Cryptocurrencies have been available to the public for nearly a decade now, but their popularity is a relatively new phenomenon. A lot of people have now started investing in one of the many digital coins available today. The process of creating these coins — called Mining — is limited to the geeks, who work on powerful computers to solve complex mathematical equations to create virtual currencies like Bitcoin, the oldest and most popular of them all. Based on the idea of decentralisation, the blockchain technology behind these coins plays an important role in sustaining them and making them secure.
To understand that, we need to first know how a cryptocurrency is different from a fiat currency (Indian Rupee, US Dollar, etc.). The biggest difference is that a fiat currency is backed by governments and declared as legal tender. It derives its value from the fact that two parties in a transaction put their trust in that value. Most countries operate in a fiat currency system, where central banks and monetary reserves control the supply of money, and, as such, indirectly control inflation.
Cryptocurrencies are not regulated by governments; they are decentralised. Most countries are yet to accept them as legal tender. Cryptocurrencies will also generally have a fixed supply, therefore their devaluation through inflation is unlikely.
Other than that, both have similar characteristics. Both can be a medium of exchange to buy products and services and both have a relative store of value.
Every cryptocurrency trade automatically gets entered into a decentralised ledger that is not regulated or manipulated by a single entity. All transactions are secured by cryptography and it is available to everyone to view from any place at any time.
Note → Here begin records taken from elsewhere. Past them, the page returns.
{"compound": "a-Si0.96Sc0.04O1.14N0.56", "method": "ML-HSE06 hybrid DFT", "remark": "a learned potential made the glass", "estimated electronic gap counting tail states [eV]": 4.38}
{"compound": "a-(SiO2)0.515(Sc2O3)0.198(MgO)0.287", "method": "ML-r2SCAN meta-GGA", "remark": "a learned potential made the glass", "estimated electronic gap counting tail states [eV]": 4.29}
{"compound": "a-Si0.73Y0.27O0.93N0.62", "method": "ML-r2SCAN meta-GGA", "remark": "a learned potential made the glass", "estimated electronic gap counting tail states [eV]": 3.53}
{"compound": "a-Si0.86Ta0.14O1.08N0.66", "method": "ML-r2SCAN meta-GGA", "remark": "a learned potential made the glass", "estimated electronic gap counting tail states [eV]": 2.36}
{"compound": "a-(SiO2)0.682(Y2O3)0.156(MgO)0.162", "method": "ML-HSE06 hybrid DFT", "remark": "a learned potential made the glass", "estimated electronic gap counting tail states [eV]": 5.73}
{"compound": "a-Ga0.55Al0.38La0.07O0.81N0.46", "method": "ML-HSE06 hybrid DFT", "remark": "a learned potential made the glass", "estimated electronic gap counting tail states [eV]": 3.46}
{"compound": "a-As31Sb18Te27Se24 (at.%)", "method": "ML-HSE06 hybrid DFT", "remark": "a learned potential made the glass", "estimated bandgap without tail states [eV]": 1.55}
{"compound": "a-Ge14Sb20Se16S50 (at.%)", "method": "ML-HSE06 hybrid DFT", "remark": "a learned potential made the glass", "estimated bandgap without tail states [eV]": 2.54}
{"compound": "a-Si7Sb15Te78 (at.%)", "method": "ML-HSE06 hybrid DFT", "remark": "a learned potential made the glass", "estimated bandgap without tail states [eV]": 1.21}
{"compound": "amorphous Si82La18 oxynitride with 17% N", "method": "ML-HSE06 hybrid DFT", "remark": "a learned potential made the glass", "estimated electronic gap counting tail states [eV]": 4.76}
{"compound": "a-Ti0.49Si0.37Al0.14O1.48N0.3", "method": "ML-r2SCAN meta-GGA", "remark": "a learned potential made the glass", "estimated electronic gap counting tail states [eV]": 2.22}
{"compound": "a-(Sc2O3)0.37(SiO2)0.315(TiO2)0.315", "method": "ML-r2SCAN meta-GGA", "remark": "a learned potential made the glass", "estimated electronic gap counting tail states [eV]": 3.35}
{"compound": "amorphous Ge18Si16Se66", "method": "ML-r2SCAN+D3", "remark": "a learned potential made the glass", "estimated bandgap without tail states [eV]": 1.88}
{"compound": "a-Se70Sb20Ge10", "method": "ML-r2SCAN+D3", "remark": "a learned potential made the glass", "estimated bandgap without tail states [eV]": 1.39}
{"compound": "amorphous Al52Y36Si8Ti4 oxide", "method": "ML-HSE06 hybrid DFT", "remark": "a learned potential made the glass", "estimated electronic gap counting tail states [eV]": 4.86}
{"compound": "a-(La2O3)0.459(Al2O3)0.252(Sc2O3)0.09(SiO2)0.198", "method": "ML-HSE06 hybrid DFT", "remark": "a learned potential made the glass", "estimated electronic gap counting tail states [eV]": 5.26}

Node count measures how many active wallets exist on the network. It is a good indicator of the value of a cryptocurrency. To see whether a currency has a fair price or whether it is overbought, one can search for the node count and the total m-cap (market cap) of the cryptocurrency and then compare the two indicators with other cryptocurrencies. Node count also shows how strong a cryptocurrency community is — more nodes mean stronger communities.
To know about cryptocurrency, a person can visit an online exchange, such as WazirX or Binance in India. All the details related to any cryptocurrency — like its market capitalisation, its performance over the past weeks and months, total currency in circulation, current and past value — are available there. These cryptocurrency coins, such as Bitcoin, Ethereum, or Dogecoin, can also be traded on these exchanges for a fee.
The most effective way the price of a cryptocurrency coin is determined is by its demand. Heavy demand from buyers will push the value of a digital coin upwards. Conversely, if a coin has a high token supply with little demand, then its value will drop. Other factors that influence the price of a crypto coin include the level of token utility — i.e., how useful the token is. A difficult mining process would mean it is more difficult to increase the supply of the coin and cause upward pressure on the price when demand is high.
If more people invest in a crypto coin, its value can shoot through the roof. Still, these virtual currencies are far away from being adopted by the masses. Why? Because there are real-world problems associated with them. One: they cannot be exchanged for goods and services as widely as a fiat currency. For these digital coins to gain mass adoption, their utility has to increase and the deal should appear lucrative to the buyer.
The cryptocurrency market is still new and a lot of people are not yet familiar with the industry. New markets have qualities that make them inherently volatile. Then, there are some whale accounts that hold a large number of cryptocurrency coins and tend to influence markets to book profits.